From The President

By Toby J. F. Bishop, CFE, CPA, FCA

April 2005 may set a record for the largest number of false filings submitted to the government in a single month. These filings will come in two streams. Both will cause substantial harm to society, but in the short-term the smaller group of false filings may actually be the bigger problem.  

Tax fraud. Many of our readers, even outside the United States, will know that April 15th is the deadline for Americans to file individual income tax returns with the Internal Revenue Service. Despite the abundance of tax return software, electronic filing and ubiquitous storefront tax preparation firms, the process of preparing a tax return still fills many people with dread.

The many twists and turns in the tax code make it largely incomprehensible to the average person and the recordkeeping burden can be stunning. Taking the permitted deduction for state sales taxes can mean having to get a receipt from almost every purchase you make during the year. Just try doing that for a week and see how hard it is to remember to get a receipt every time you go to Starbucks(r) or to a fast food shop.

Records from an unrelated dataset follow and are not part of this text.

DFT results

compound  system  method  remark  segregation energy relative to the same defect in bulk Al3Sc (negative = favourable) [eV]
diffusion of the Sc self-interstitial along the coincidence interface of Al3Sc(111) with two sheets of graphene  matched at 3:16 surface cells, rotated by 30°, graphene strained by 1.8% and 1.8%  rev-vdW-DF2  the same calculation in r2SCAN missed its lab check; an idealized interface; the defect's lowest form includes an antisite, and might come apart  -3.70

In$_{7}$As$_{2}$P$_{5}$ in R3m, No. 160; PBEsol; calculated smallest direct gap: 0.160 eV
wurtzite BP in P6$_{3}$mc, No. 186; PET-OMat-S+D3(BJ) (machine-learned potential); volume: 11.4 Å³/atom; vs measured: BP (F-43m): volume = 11.77 Å³/atom (diffraction)
Hf3SnSe8 in P-3m1; rVV10; volume: 26.3 Å³/atom
BaNb2O6 in C2/m, -2.4% uniaxial strain along [001], other dimensions held; PBEsol; energy relative to the unstrained cell: 4.149 meV/atom; uniaxial stress, positive in tension: -3.744 GPa
MgScHf in I4mm; PBEsol; elastic Debye temperature: 299.6 K
SnSi$_{3}$CGe$_{3}$ in Pmm2, No. 25; r2SCAN (remark: doubtful); mean electron effective mass: 0.23 m_e
BaNiAs$_{2}$ in Cmcm, No. 63; r2SCAN; lowest optical phonon at the zone centre (negative if imaginary): 33.05 cm⁻¹
Ga4SnSb2S in I-42m; r2SCAN; density: 5.194 g/cm³; mean distance to the nearest neighbour: 2.539 Å; lattice constant a: 5.996 Å; lattice constant c: 11.97 Å; mean distance from the S site to its 4 nearest neighbours: 2.481 Å
Sc2AsO2 in I4/mmm; PBEsol; elastic constant C33: 165.9 GPa; elastic constant C44: 9.89 GPa; Poisson's ratio (Hill average): 0.350
Rb2AgAlCl6 in Fm-3m; PBEsol+D3(BJ); formation energy: -1.75 eV/atom
B2 PdIn, +2% biaxial strain in the (111) plane; HSE06; calculated band gap: 0.00 eV; vs measured: unstrained PdIn (B2, Pm-3m): band gap = 0 eV (a metal, no gap)
GaAl$_{2}$P$_{2}$Sb in I$\bar{4}$m2, No. 119, -2.4% uniaxial strain along [001]; rSCAN; energy relative to the unstrained cell: 3.416 meV/atom; uniaxial stress, positive in tension: -1.910 GPa
Al5Sb3Se3 in Pmm2; PET-MAD-S 1.6 (machine-learned potential); bulk modulus: 36 GPa
MgSc2SnO6 in R3; PBEsol; formation energy: -2.86 eV/atom
wurtzite BeS in P6$_{3}$mc, No. 186; PET-OMat-S (machine-learned potential); volume: 14.5 Å³/atom
Y$_{5}$In in P4/mmm, No. 123; SevenNet-0 (machine-learned potential); shear modulus (Hill average): 5.77 GPa; Young's modulus (Hill average): 16.59 GPa; elastic constant C11: 51.45 GPa; elastic constant C12: 43.80 GPa; elastic constant C13: 39.83 GPa; elastic constant C33: 47.83 GPa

Simulation summary

r2SCAN gives a Ta3Ru gate on amorphous ZrO2 (remark: a learned potential made the glass; this method failed a lab check: effective work function on HfO₂) an effective work function of 4.00 eV. r2SCAN+rVV10 gives the InSb(100)/SrSe(100) interface, fit 2 a work of separation of 0.613 J/m², a shortest distance across of 2.87 Å and an interface dipole of 1.16 eV. r2SCAN+rVV10 gives the Zr3Al3C5(0001)/LaGa2(10-11) interface a work of separation of 2.25 J/m², a shortest distance across of 2.58 Å and a contact potential of -0.668 eV. r2SCAN+rVV10 with HSE06 band edges predicts that a CaO(100)/ZnO(10-10) junction has a valence offset (film less substrate) of 0.106 eV and a conduction offset (film less substrate) of 2.90 eV. r2SCAN+rVV10 gives the CaF2(110)/CdTe(110) interface a work of separation of 0.257 J/m², a shortest distance across of 2.26 Å and an interface dipole of -1.23 eV. r2SCAN+rVV10 with HSE06 band edges gives a hexagonal CdSe(11-20)/TaON(100) junction a valence offset (film less substrate) of 1.29 eV and a conduction offset (film less substrate) of -0.331 eV. r2SCAN+rVV10 predicts that Fd-3m Ge(110) on R-3m LiRhO2(10-14) has a work of separation of 1.77 J/m², a shortest distance across of 1.89 Å and an interface dipole of 0.405 eV. r2SCAN+rVV10 gives the BeS(110)/GaAs(110) interface a work of separation of 0.182 J/m², a shortest distance across of 3.56 Å and an interface dipole of -0.00765 eV. r2SCAN+rVV10 predicts that the AuZn(111)/Ag(111) interface has a work of separation of 2.13 J/m², a shortest distance across of 2.60 Å and a contact potential of -0.0513 eV. r2SCAN+rVV10 with HSE06 band edges gives a La2Zr2O7(110)/Ba3SiO5(112) junction a valence offset (film less substrate) of -1.11 eV and a conduction offset (film less substrate) of -0.501 eV. r2SCAN+rVV10 gives the interface between Cr(110) and Ta2O5(111) (remark: this method failed a lab check: a work of adhesion's change between two substrates) a work of separation of 1.86 J/m², a work of adhesion (at most twice the metal's surface energy) of 1.86 J/m² and a contact angle of 114 degrees. r2SCAN+rVV10 gives the interface between Ba(110) and Ta2C(01−12) a work of separation of 1.64 J/m², a work of adhesion (at most twice the metal's surface energy) of 0.798 J/m², a contact angle of 0 degrees and a spacing of 2.38 Å. r2SCAN+rVV10 predicts that the Cu2CdGeSe4(001)/Te(10-10) interface has a work of separation of 0.348 J/m², a shortest distance across of 2.59 Å and an interface dipole of 0.400 eV. r2SCAN+rVV10 predicts that the SrZn2As2(10-11)/Ge(110) interface, fit 3 has a work of separation of 0.707 J/m², a shortest distance across of 2.41 Å and an interface dipole of -1.24 eV. r2SCAN+rVV10 with HSE06 band edges gives Cu3Au(111) on CaWO4(001) (scheelite structure) an electron barrier of 1.55 eV. r2SCAN+rVV10 gives ML InSe supported on Au(100) a unrelaxed work of separation of 0.580 J/m², a spacing of 2.70 Å, a work function of the contact of 5.15 eV and a change of vacuum level on adding the sheet of -0.665 eV.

Simulation summary

At the HSE06 level, famatinite-type In<sub>3</sub>GaAs<sub>4</sub> shows a computed band gap of 0.5 eV. As measured, In0.75Ga0.25As (alloy, F-43m) has a band gap of 0.57 eV (12 K, band-to-band photoluminescence peak).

Simulation summary

Q: What does RPBE-D3//r²SCAN+rVV10 give for EtCOOH adsorbed on Si(100)-(2×1), with one Cl on each dimer atom (coverage 0.85 per nm², intact) (remark: not checked against measurements; at best metastable, as a reacted form is lower in r2SCAN+rVV10)?
A: The E_ads (negative for stable adsorption) is -0.25 eV.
Calculated properties

Compound; Symmetry; System; Functional; Formation energy [eV/atom]
Mg8Lu4H; Cm, No. 8; treated as non-magnetic; r2SCAN meta-GGA; -0.09
Zn2Cu3Pt5; R-3m, No. 166; -; r2SCAN meta-GGA; -0.37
DFT results

PBEsol gives chalcopyrite BeGeP2 (temperature: 300) a κ_lat,c (300 K, BTE, PBEsol) of 58.09 W/(m·K).

PBEsol predicts that Cs5SnP3 (P2_1/c) (temperature: 300) has a κ_lat,c (300 K, BTE, PBEsol) of 0.21 W/(m·K).

PBEsol predicts that CaPbSnTe3 (Imm2) (temperature: 300) has a κ_lat,c (300 K, BTE, PBEsol) of 1.20 W/(m·K).

PBEsol gives Tl2AgAl3Si3O12 (Cc) (temperature: 300) a κ_lat,c (300 K, BTE, PBEsol) of 1.07 W/(m·K).

PBEsol gives wurtzite Ge0.5Si0.5 (temperature: 300) a κ_lat,c (300 K, BTE, PBEsol) of 83.83 W/(m·K).

PBEsol gives ceria (CeO2) (Fm-3m) (temperature: 300) a κ_lat,c (300 K, BTE, PBEsol) of 15.24 W/(m·K). As measured, it has a thermal conductivity of 12 W/(m K) (300 K, technical insulator ceramic, not fully dense).

PBEsol predicts that delafossite copper scandium oxide (R-3m) (temperature: 300) has a κ_lat,c (300 K, BTE, PBEsol) of 15.06 W/(m·K).

PBEsol predicts that wurtzite zinc(II) sulfide (P6_3mc) (temperature: 300) has a κ_lat,c (300 K, BTE, PBEsol) of 41.29 W/(m·K). As measured, ZnS (phase not stated) has a thermal conductivity of 27 W/(m K) (grade ZnS(m)).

Other people view the tax filing process more enthusiastically, treating it more like a profit opportunity. As our "cheating culture" spreads, the IRS has reported, "an unprecedented volume and variety of verifiable and suspected noncompliance." Tax reduction has become a sport in which millions of citizens compete to be one step ahead of their friends in finding ways to reduce their tax bill, sometimes legitimately but often fraudulently. The U.S. government is estimated to lose $300 billion annually from underreported income. Given the massive U.S. budget deficit that is causing the dollar to plunge in value, an extra $300 billion would come in handy right now.